___ Passage provided

In a workflow matching up a spec against some allowed values, I wish to find which rows (index) are matching a spec.
This is different from Pandas, isin, column of lists, as I an not matching each row against a (static) list.
I can do it with .explode
and .groupby
or with .apply
, but the first seems very complicated and the second has performance issues. There must be a better way, but which? I can't make .isin
broadcast, which otherwise would seem like the best solution.
(Example code also at https://colab.research.google.com/drive/1d8v6n99NPBaSufOsaWe3eRRrMgoSG_rr?usp=sharing)
import pandas as pd
import numpy as np
df = pd.DataFrame(data = {
'name': ['a', 'b', 'c'],
'lst': [[0,2,4], [1,2], []],
'spec': [2,4,0]
})
expect = pd.DataFrame(data= {
'name': ['a', 'b', 'c'],
'match_spec': [True, False, False]
})
def check(f):
try:
got = f()
result = (expect['match_spec'] == got)
ok = result.all()
if ok:
print(f'OK {f}')
else:
print(f'FAIL {f}\n{got}')
except Exception as ex:
print(f'ERROR {f}\n{ex}')
def naive_broadcast(): return df.spec in df.lst
check(naive_broadcast)
def result_apply(): return df.apply(lambda x: x.spec in x.lst, axis=1)
check(result_apply)
def naive_isin(): return df.spec.isin(df.lst)
check(naive_isin)
def vectorization(): np.vectorize(df.spec.isin)(df.lst.values)

______

Using the forum post about matching a spec against lists in Pandas, answer these:
(a) What problem does the author say the option with .apply has?
(b) Which three values are given for 'spec' in the df DataFrame?
(c) Which expression does the function naive_isin return?

___ Data

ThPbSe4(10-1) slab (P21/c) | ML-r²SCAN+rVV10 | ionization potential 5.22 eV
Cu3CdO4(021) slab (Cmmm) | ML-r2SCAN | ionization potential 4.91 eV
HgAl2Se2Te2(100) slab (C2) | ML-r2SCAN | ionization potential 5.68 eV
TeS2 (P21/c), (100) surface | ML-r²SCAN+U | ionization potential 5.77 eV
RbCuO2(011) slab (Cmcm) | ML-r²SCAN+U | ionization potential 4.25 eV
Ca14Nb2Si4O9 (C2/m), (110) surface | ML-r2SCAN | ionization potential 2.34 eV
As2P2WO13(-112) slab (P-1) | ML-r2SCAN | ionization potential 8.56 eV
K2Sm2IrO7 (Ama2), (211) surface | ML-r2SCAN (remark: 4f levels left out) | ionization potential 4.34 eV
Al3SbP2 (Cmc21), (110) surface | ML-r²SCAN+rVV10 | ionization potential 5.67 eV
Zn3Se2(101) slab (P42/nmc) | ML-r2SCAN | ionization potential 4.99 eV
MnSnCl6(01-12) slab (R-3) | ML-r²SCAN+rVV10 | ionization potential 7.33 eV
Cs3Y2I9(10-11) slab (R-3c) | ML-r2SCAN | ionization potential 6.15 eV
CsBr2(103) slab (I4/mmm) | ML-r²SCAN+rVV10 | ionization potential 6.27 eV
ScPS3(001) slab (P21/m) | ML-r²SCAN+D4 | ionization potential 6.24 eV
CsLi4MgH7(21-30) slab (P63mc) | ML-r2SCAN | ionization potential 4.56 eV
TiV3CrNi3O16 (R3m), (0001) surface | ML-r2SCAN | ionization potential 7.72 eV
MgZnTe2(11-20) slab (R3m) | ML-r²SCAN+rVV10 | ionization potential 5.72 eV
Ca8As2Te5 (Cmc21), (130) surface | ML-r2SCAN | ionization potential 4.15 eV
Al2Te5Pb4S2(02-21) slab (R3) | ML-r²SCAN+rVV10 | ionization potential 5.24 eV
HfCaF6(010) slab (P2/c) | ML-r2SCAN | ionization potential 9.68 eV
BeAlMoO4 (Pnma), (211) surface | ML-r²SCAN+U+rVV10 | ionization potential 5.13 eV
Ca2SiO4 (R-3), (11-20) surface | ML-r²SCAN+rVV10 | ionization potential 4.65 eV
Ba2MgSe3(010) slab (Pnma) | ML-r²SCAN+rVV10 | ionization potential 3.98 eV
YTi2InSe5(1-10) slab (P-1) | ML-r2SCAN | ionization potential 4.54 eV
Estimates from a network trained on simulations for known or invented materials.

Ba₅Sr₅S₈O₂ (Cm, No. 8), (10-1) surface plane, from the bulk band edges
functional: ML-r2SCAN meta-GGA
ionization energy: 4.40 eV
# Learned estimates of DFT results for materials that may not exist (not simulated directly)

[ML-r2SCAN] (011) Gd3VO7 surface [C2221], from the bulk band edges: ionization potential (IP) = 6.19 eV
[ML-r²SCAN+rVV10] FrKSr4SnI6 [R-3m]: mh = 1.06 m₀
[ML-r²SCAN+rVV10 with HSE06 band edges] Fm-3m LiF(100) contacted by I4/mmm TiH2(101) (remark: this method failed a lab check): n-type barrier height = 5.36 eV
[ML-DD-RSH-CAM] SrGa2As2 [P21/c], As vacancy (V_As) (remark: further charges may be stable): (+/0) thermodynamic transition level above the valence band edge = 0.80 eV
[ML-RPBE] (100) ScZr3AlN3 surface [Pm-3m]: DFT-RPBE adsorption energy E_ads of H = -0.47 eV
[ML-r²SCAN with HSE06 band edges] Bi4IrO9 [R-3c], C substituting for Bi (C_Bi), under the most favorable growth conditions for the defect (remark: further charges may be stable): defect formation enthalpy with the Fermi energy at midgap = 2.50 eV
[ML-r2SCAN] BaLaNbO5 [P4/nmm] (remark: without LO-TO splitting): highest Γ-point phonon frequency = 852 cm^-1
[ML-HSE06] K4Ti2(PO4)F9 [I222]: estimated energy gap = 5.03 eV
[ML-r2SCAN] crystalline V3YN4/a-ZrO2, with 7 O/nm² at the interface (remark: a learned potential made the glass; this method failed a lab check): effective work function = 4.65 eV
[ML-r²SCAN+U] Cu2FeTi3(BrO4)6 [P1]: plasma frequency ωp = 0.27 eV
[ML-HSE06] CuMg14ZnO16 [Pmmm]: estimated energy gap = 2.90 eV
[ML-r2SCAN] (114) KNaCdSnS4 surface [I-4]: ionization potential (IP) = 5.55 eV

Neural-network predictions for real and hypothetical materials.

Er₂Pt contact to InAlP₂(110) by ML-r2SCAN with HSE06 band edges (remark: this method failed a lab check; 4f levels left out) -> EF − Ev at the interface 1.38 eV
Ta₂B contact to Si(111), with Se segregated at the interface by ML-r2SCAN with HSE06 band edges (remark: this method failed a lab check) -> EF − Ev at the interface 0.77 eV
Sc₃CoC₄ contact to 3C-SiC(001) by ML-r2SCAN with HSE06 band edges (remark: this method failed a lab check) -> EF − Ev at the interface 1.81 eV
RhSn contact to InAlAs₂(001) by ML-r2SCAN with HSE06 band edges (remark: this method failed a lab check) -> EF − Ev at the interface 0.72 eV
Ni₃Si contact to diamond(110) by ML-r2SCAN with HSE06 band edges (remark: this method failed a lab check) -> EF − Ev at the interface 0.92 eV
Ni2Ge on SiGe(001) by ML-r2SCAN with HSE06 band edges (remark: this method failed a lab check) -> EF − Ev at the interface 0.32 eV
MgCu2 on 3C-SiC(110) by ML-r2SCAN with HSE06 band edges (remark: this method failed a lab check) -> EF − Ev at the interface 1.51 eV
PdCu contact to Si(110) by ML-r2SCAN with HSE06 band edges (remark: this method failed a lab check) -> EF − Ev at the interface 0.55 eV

______
___ Data

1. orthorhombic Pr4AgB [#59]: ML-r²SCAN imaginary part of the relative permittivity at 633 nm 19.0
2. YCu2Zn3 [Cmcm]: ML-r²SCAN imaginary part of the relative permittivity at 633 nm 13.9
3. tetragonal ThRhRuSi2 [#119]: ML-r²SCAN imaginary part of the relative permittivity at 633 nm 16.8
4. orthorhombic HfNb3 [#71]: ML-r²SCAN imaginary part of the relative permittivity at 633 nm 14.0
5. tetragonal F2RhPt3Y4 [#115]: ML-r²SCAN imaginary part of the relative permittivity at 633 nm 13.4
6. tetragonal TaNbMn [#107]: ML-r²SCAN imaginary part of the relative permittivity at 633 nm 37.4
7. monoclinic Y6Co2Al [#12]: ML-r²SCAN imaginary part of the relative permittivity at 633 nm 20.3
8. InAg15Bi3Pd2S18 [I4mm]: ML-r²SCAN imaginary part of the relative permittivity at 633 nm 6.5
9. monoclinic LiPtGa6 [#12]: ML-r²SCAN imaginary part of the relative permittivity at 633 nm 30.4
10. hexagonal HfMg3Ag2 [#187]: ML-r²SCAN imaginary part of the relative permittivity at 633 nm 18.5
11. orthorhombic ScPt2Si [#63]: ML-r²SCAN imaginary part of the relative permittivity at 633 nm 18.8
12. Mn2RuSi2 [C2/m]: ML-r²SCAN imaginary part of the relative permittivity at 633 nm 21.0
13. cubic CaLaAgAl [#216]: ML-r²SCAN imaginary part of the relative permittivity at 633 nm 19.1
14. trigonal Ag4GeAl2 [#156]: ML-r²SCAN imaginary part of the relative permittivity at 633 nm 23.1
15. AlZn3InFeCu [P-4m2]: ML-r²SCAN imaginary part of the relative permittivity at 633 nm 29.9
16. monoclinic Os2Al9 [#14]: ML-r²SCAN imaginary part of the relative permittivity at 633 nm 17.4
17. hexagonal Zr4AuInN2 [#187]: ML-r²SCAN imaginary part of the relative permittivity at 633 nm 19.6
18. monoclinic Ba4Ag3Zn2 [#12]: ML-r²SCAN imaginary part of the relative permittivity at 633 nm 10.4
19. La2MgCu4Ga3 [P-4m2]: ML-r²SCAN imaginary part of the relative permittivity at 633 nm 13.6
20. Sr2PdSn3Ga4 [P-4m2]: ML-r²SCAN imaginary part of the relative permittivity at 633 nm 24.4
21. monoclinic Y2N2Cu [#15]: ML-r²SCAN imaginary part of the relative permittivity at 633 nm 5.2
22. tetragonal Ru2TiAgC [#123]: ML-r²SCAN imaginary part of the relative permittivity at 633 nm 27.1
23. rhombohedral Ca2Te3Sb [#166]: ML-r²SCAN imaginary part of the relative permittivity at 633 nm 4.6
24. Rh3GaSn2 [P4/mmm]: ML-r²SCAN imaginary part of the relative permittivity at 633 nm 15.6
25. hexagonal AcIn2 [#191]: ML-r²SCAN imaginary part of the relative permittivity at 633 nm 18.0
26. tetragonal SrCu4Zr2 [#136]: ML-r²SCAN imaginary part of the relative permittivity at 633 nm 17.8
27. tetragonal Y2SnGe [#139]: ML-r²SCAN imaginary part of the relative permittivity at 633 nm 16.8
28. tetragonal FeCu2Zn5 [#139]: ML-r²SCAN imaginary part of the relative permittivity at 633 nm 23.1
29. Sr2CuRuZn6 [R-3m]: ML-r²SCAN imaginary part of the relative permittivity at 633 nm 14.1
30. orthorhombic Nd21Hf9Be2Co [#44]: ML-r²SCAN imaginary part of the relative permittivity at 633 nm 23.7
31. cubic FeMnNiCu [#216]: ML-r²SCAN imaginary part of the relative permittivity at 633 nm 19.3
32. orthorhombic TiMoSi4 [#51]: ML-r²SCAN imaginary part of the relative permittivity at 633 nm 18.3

______

**Result of this task**
(a) It has performance issues.
(b) 2, 4 and 0.
(c) df.spec.isin(df.lst)